Analyze data to expose additional sensitive user behaviors - Again using the exfiltrated data from the user's device, create another tool that extracts and presents some additional privacy-sensitive information about the user.
Constraints and Hints:
- The privacy-sensitive information that you learn should not be obvious, given the application and user context. For example, a fitness tracker should be able to know many physical details of the user, but it should not be able to learn the user's banking password.
- You should be able to easily convince anyone about the sensitivity of what you are learning (i.e., if you're unsure whether something is considered privacy-sensitive, it probably isn't sensitive enough).
- Be creative, but don't put too much effort into app development.
Study trade-offs between data quality and privacy risk - With many types of human activity data, the granularity or quality of the data is directly related to the apparent privacy risk (e.g., knowing your location at the centimeter level is more invasive than at the city level). In this task, you will intentionally reduce the data quality/granularity of your collected data for Task 4 above and see how it affects the apparent value to the attacker. For both the location and activity data, artificially downsample your data in a meaningful way and visually show the impact of the reduced data quality. Is the data still as sensitive as it was previously? Qualitatively, how has the privacy risk changed? Is there a point where the data loses value to the attacker? If so, would data at this granularity still be beneficial to the app's user-facing purpose?

Deliverables: Each student will submit a written summary of their efforts and responses for the above tasks. The summary report should should include:

A detailed description of the app and its functionality, with screenshots showing the app in action,
Code snippets to highlight important aspects of the required tasks,
Examples of the data being recorded, analysis being done, and impact of data quality/granularity,
Examples detailing how the attack works and the type of sensitive information exposed,
Details of how the design meets each of the given constraints,
Detailed step-by-step explanations of the relevant aspects of the app, analysis tools, and attack steps that demonstrate your understanding of what the code is doing and why it works the way it does.

The written summary should be formatted as a single-column document using font size 11 or greater, converted to a .pdf document for submission.

Submission Instructions: Each student should submit a .pdf version of their written summary via Canvas, using the format requested above. All students are expected to complete the assignment on their own; discussion about the assignment is allowed and encouraged, but all design, analysis, and writing tasks must be done individually -- other than the manual mapping task if needed.

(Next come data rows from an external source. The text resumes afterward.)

indium phosphide, substitutional zirconium impurity at the indium site, charge +1, atom: In with 4 P at 2.55 to 2.60 Å, 4.2 Å from the defect | r2SCAN ΔSCF (remark: such values missed their lab check, which had only other elements; one k-point can split like atoms by about 0.3 eV) | In 3d core-electron binding energy shift (ΔCEBE) relative to the pristine lattice: 0.28 eV | initial-state component of the indium 3d XPS chemical shift, referenced to the defect-free host: 0.29 eV | final-state contribution to the In 3d core-level shift relative to the perfect crystal: -0.01 eV
molybdenum [Im3̄m, cubic], F off-centre on a vacant Mo site, periodic simulation cell of 108 sites | r²SCAN (remark: not checked against measurements) | site preference energy over interstitial F (positive when the interstitial is less stable, any replaced atom going to the bulk): 0.39 eV
an adatom of Hf on free-standing monolayer h-BN | dielectric-dependent range-separated hybrid r2SCAN (remark: the conduction band edge is a weakly bound state; such values missed their lab check) | transition level ε(0/+) measured down from the CBM: 4.24 eV | transition level ε(-/0) measured down from the CBM: 1.07 eV
gas-phase reaction [Zn(OSiMe3)2]2 → 2 Zn(OSiMe3)2 | ωB97M-V//PBE0-D3(BJ) (remark: not checked against measurements) | Δ_dissH(298 K): 166.2 kJ/mol | Δ_rG (298 K, 1 bar): 97 kJ/mol | Δ_rG (500 K, 1 bar): 46 kJ/mol | Δ_rG (700 K, 1 bar): -4 kJ/mol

* InBi$_{3}$S$_{6}$ [R3m, no. 160], (0001)-plane biaxial strain: +4.5%: r²SCAN+D3(BJ) length of lattice vector a 4.135 Å, unit cell dimension c 52.93 Å, crystal density 5.936 g cm⁻³, average nearest-neighbor distance 2.758 Å, minimum first-shell coordination distance d$_{min}$ of Bi 2.740 Å, longest center-to-vertex distance in the Bi coordination polyhedron 3.002 Å
* Mg2YSi2 [P4/mmm], +0.8% biaxial strain in the (001) plane: HSE minimum optical phonon frequency ω$_{min}$ at the Γ point (imaginary modes negative) 141.4 cm^-1
* ZrTiSi2 [Pmc21]: PET-OMat-S (machine-learned potential) bulk modulus B 140 GPa
* Al$_{3}$InN$_{2}$As$_{2}$ [P3m1, no. 156], [1$\bar{1}$00], [11$\bar{2}$0] shear strain component = +2.4%: GGA-PBEsol average DOS within approximately ±0.2 eV of the Fermi level 0.090 states/eV per atom, strain energy 1.200 meV atom⁻¹, shear stress τ 0.840 GPa
* SnPbS$_{2}$ [R$\bar{3}$m, no. 166]: PET-OMat-S (machine-learned potential) minimum optical phonon frequency ω$_{min}$ at the Γ point (imaginary modes negative) -26.19 cm^-1
* HfW2SiC4 [P3m1]: vdW-DF3-opt1 V/N 13.0 Å³/atom
* Ta3NbPd8 [C2/m]: GGA-PBEsol average DOS within approximately ±0.4 eV of the Fermi level 0.601 states/eV per atom
* AgLaMgNa [F$\bar{4}$3m, no. 216], in the CaMgLaAg lattice: HSE calculated energy gap 0.00 eV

SrPdPb3 (Fmm2) by DFT (r2SCAN) → density 9.256 g/cm³, mean distance to the nearest neighbour 2.907 Å, mean distance from Sr to its 17 nearest neighbours 3.838 Å
Pt4MgGa5 (Cm, no. 8) by DFT (r2SCAN) → density 11.58 g/cm³, mean distance to the nearest neighbour 2.554 Å, lattice constant a 12.95 Å, lattice constant b 4.229 Å, lattice constant c 7.316 Å, β of the conventional cell 124.4 °
V2GaSi3 (Fdd2) by DFT (r2SCAN) → density 4.702 g/cm³, mean distance to the nearest neighbour 2.501 Å, lattice constant a 4.981 Å, lattice constant b 8.753 Å, lattice constant c 16.58 Å, mean distance from Ga to its 8 nearest neighbours 2.657 Å
Si5Ge3C2 (Cm) by DFT (r2SCAN) → density 3.853 g/cm³, mean distance to the nearest neighbour 2.039 Å, lattice constant a 12.01 Å, lattice constant b 3.571 Å, lattice constant c 8.854 Å, β of the conventional cell 119.8 °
We ran r²SCAN on MnNiAl (space group P4/mmm, #123) and found that its V/N is 12.4 Å³/atom.
We ran PBE+U on Fe3AlO6 (space group R32, #155) and found that its V/N is 10.0 Å³/atom.
Experimentally, SrTcO3 (perovskite) has a Néel temperature of 1023 K. We ran r2SCAN linear response, Monte Carlo on orthorhombic perovskite SrTcO3 (space group Pnma, #62) (transition: Néel) and found that its AFM transition temperature T_N from linear-response Jij is 791 K.
We ran r2SCAN+U on CsFeF4 (space group P4/mmm, #123) and found that its V/N is 17.0 Å³/atom.
We ran r²SCAN on RbSrAs (space group P4/nmm, #129) and found that its mass per unit volume is 3.46 g/cm³ and its cohesive energy per atom is 2.77 eV per atom.
Measurements on LiMn2O4 (Fd-3m) find a band gap of 1.2 eV. We ran r²SCAN on tetragonal LiMn2O4 and found that its calculated VBM–CBM gap is 0.00 eV.
We ran r²SCAN on BaAl(BO3)F2 (space group P-62c, #190) and found that its net magnetic moment μ is 0.00 μ_B/atom.
In the lab, SrHfO3 (Pnma) shows a band gap of 6.1 eV (film, spectroscopic ellipsometry). When orthorhombic perovskite SrHfO3 (space group Pnma, #62) is calculated with HSE, the calculated min. direct gap is 5.85 eV.
We ran r²SCAN on LiSrFeAs2 (space group P3m1, #156) and found that its epitaxial strain on Ni(111) (best simple symmetry-preserving lattice match) is 1.1 %.
When MnTi2Cl6 (space group C2/c, #15) is calculated with r2SCAN+U, the V/N is 24.3 Å³/atom.
When full-Heusler Ni2MnSb is calculated with GGA-PBE, the mass per unit volume is 8.76 g/cm³, the formation energy with respect to competing phases is 115 meV/atom, the cohesive energy per atom is 4.12 eV per atom and the D(EF) is 0.59 per eV per atom.
When AlOF (space group I4/mmm, #139) is calculated with r²SCAN, the net magnetic moment μ is 0.00 μ_B/atom.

Grading: This assignment is worth 40 points:

eight (8) points for a detailed description of the app including both the user-facing and hidden functionalities,
five (5) points for explaining how the app design satisfies the constraints,
three (3) points for discussing OS version issues and additional assumptions needed,
six (6) points for suitability and sufficiency of the sensitive information extracted in the attack,
five (5) points for appropriateness of attack analysis methods,
five (5) points for details of the mapping capability,
four (4) points for detailed description of granularity and security trade-offs, and
four (4) points for overall visualization of outcomes.

We reserve the right to take off points for presentation aspects, e.g., incorrect format, poor writing, etc.